→ Your task: Look for the word "structures". Copy every line of the listing where it occurs.

→ Listed entries:

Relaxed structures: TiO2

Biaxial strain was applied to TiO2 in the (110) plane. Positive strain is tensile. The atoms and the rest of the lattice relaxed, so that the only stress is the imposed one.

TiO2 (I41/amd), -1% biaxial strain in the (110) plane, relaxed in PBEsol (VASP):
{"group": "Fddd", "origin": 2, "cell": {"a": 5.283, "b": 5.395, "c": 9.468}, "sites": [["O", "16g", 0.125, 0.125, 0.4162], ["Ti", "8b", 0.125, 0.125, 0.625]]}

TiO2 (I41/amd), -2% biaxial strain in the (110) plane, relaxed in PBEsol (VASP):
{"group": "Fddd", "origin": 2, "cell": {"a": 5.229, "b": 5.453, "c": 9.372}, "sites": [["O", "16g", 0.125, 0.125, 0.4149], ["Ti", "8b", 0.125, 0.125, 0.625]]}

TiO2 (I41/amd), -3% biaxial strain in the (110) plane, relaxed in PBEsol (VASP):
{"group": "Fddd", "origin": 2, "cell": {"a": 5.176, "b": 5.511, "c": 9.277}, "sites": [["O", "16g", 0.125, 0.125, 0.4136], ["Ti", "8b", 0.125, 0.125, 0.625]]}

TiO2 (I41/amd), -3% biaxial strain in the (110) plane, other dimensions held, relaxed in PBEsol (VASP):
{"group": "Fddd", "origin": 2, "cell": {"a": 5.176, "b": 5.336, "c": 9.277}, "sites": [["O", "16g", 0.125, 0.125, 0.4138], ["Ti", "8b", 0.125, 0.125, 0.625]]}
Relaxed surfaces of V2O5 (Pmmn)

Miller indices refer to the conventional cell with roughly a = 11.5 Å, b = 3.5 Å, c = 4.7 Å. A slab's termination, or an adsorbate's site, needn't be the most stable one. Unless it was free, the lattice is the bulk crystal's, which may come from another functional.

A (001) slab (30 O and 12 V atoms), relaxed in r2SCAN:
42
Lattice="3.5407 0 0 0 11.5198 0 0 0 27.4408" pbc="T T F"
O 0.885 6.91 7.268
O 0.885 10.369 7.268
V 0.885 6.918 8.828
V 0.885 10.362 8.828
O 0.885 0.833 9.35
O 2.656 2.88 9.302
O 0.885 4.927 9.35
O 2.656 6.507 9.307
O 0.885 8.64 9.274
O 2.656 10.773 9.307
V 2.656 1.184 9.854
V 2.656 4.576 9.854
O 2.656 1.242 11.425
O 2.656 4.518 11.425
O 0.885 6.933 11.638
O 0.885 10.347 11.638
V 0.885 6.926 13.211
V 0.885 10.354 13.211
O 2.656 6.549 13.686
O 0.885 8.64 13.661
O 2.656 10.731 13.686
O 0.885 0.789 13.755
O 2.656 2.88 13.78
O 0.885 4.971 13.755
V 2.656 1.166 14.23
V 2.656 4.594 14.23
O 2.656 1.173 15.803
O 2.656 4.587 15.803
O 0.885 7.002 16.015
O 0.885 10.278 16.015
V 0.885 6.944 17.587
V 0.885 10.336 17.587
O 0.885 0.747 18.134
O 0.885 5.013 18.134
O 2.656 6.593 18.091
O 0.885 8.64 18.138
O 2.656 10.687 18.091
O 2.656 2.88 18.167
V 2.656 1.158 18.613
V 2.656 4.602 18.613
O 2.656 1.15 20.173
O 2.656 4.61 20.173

* * *

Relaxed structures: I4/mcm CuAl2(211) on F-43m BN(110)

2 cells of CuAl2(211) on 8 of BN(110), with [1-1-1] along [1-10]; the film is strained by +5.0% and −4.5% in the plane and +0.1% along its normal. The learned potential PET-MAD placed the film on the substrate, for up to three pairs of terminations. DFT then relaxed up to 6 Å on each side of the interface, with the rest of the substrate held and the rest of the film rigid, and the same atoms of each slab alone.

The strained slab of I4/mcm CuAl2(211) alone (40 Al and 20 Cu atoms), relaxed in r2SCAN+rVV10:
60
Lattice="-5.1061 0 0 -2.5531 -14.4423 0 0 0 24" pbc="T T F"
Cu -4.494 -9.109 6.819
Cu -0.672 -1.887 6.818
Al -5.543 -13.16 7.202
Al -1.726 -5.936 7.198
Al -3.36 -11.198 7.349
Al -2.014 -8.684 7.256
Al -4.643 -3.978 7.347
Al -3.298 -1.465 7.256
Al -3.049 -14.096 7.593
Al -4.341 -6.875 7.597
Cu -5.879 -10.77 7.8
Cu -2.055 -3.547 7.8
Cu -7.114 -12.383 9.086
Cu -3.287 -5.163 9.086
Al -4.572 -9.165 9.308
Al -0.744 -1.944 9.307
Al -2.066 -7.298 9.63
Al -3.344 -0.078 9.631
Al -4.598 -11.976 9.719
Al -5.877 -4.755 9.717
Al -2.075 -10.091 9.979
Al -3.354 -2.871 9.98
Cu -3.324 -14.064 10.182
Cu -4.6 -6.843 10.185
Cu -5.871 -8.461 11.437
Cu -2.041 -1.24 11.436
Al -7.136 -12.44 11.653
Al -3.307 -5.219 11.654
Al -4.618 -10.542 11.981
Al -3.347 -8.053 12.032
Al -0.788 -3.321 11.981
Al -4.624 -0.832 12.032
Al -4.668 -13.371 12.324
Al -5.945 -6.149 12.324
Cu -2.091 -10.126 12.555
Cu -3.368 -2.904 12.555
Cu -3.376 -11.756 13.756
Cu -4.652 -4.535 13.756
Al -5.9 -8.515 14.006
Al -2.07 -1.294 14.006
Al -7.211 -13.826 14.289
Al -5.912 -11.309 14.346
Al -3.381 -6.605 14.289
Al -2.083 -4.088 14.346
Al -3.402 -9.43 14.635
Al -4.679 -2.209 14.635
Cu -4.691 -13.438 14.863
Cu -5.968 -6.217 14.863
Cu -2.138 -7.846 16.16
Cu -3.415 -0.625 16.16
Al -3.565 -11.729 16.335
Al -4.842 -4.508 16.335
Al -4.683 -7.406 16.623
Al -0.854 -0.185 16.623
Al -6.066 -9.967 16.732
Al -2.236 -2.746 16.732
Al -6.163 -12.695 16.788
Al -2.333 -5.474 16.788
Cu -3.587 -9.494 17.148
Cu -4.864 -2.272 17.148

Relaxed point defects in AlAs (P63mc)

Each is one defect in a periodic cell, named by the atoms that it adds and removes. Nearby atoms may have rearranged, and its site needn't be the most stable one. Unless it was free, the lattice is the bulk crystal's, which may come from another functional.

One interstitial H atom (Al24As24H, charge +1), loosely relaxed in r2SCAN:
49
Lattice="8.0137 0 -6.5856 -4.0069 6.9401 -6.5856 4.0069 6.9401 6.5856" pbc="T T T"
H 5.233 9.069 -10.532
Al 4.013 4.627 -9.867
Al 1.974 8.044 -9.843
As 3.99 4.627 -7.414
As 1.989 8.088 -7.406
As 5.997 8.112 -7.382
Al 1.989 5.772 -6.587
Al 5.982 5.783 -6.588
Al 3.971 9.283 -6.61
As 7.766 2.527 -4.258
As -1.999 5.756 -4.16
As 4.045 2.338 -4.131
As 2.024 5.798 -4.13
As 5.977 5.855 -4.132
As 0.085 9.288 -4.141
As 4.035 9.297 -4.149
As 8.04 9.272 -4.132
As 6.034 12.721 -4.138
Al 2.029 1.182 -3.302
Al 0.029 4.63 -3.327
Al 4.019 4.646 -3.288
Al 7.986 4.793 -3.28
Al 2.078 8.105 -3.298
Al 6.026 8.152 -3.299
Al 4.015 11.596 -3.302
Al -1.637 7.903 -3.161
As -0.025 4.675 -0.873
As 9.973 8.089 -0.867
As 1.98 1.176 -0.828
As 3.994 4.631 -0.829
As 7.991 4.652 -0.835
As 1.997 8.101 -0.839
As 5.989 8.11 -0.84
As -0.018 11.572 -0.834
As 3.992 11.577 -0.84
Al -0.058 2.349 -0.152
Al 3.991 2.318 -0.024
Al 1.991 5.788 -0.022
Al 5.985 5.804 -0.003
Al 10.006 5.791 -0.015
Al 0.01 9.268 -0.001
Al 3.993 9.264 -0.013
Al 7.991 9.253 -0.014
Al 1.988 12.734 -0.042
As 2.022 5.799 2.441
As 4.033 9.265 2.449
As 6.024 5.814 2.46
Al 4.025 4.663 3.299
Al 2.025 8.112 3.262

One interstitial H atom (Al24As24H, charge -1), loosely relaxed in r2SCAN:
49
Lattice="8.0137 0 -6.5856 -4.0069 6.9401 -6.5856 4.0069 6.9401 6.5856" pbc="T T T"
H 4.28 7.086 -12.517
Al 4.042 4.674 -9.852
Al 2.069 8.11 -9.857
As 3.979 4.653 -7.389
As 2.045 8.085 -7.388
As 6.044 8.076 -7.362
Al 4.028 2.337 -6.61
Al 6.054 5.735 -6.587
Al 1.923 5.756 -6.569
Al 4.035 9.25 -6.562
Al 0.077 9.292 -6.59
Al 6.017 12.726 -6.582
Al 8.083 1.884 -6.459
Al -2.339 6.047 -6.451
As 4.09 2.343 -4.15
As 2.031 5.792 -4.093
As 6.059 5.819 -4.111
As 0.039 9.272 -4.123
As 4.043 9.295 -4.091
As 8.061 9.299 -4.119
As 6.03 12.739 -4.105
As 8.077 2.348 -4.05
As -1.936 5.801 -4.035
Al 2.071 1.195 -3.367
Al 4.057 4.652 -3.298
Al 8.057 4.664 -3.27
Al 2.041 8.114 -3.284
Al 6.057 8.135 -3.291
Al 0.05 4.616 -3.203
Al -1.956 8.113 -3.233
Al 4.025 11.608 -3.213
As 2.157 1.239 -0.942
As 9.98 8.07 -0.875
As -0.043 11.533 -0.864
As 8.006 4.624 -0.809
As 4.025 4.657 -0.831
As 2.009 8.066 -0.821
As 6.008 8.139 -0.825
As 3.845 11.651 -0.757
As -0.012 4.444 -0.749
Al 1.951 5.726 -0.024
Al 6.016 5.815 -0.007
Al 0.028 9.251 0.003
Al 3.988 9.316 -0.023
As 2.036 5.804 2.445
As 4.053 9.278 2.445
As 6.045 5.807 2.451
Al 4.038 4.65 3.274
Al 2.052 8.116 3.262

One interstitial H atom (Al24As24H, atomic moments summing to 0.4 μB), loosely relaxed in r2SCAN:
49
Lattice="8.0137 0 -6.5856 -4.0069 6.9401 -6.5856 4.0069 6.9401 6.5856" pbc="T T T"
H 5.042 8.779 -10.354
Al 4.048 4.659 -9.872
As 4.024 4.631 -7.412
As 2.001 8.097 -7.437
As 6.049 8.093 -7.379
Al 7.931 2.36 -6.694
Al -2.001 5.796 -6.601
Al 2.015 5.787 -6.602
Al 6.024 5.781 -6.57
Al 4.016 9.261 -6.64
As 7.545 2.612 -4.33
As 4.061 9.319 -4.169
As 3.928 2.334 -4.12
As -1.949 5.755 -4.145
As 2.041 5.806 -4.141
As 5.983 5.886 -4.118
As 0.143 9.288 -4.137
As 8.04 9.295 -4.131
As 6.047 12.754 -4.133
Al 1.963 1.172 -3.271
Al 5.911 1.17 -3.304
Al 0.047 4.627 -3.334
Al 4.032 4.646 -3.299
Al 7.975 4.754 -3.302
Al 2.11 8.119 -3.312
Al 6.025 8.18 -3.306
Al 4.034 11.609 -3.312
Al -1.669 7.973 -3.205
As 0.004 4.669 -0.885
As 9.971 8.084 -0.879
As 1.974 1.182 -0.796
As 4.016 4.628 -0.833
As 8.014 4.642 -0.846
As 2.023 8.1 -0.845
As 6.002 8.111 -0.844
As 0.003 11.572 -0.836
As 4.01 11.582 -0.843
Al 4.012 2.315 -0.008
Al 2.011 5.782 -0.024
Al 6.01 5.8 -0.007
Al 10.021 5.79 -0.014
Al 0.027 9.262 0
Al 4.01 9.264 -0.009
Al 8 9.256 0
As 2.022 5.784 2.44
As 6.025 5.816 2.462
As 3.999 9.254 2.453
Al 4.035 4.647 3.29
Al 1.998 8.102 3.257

→ Result for this exercise:
Relaxed structures: TiO2
Relaxed structures: I4/mcm CuAl2(211) on F-43m BN(110)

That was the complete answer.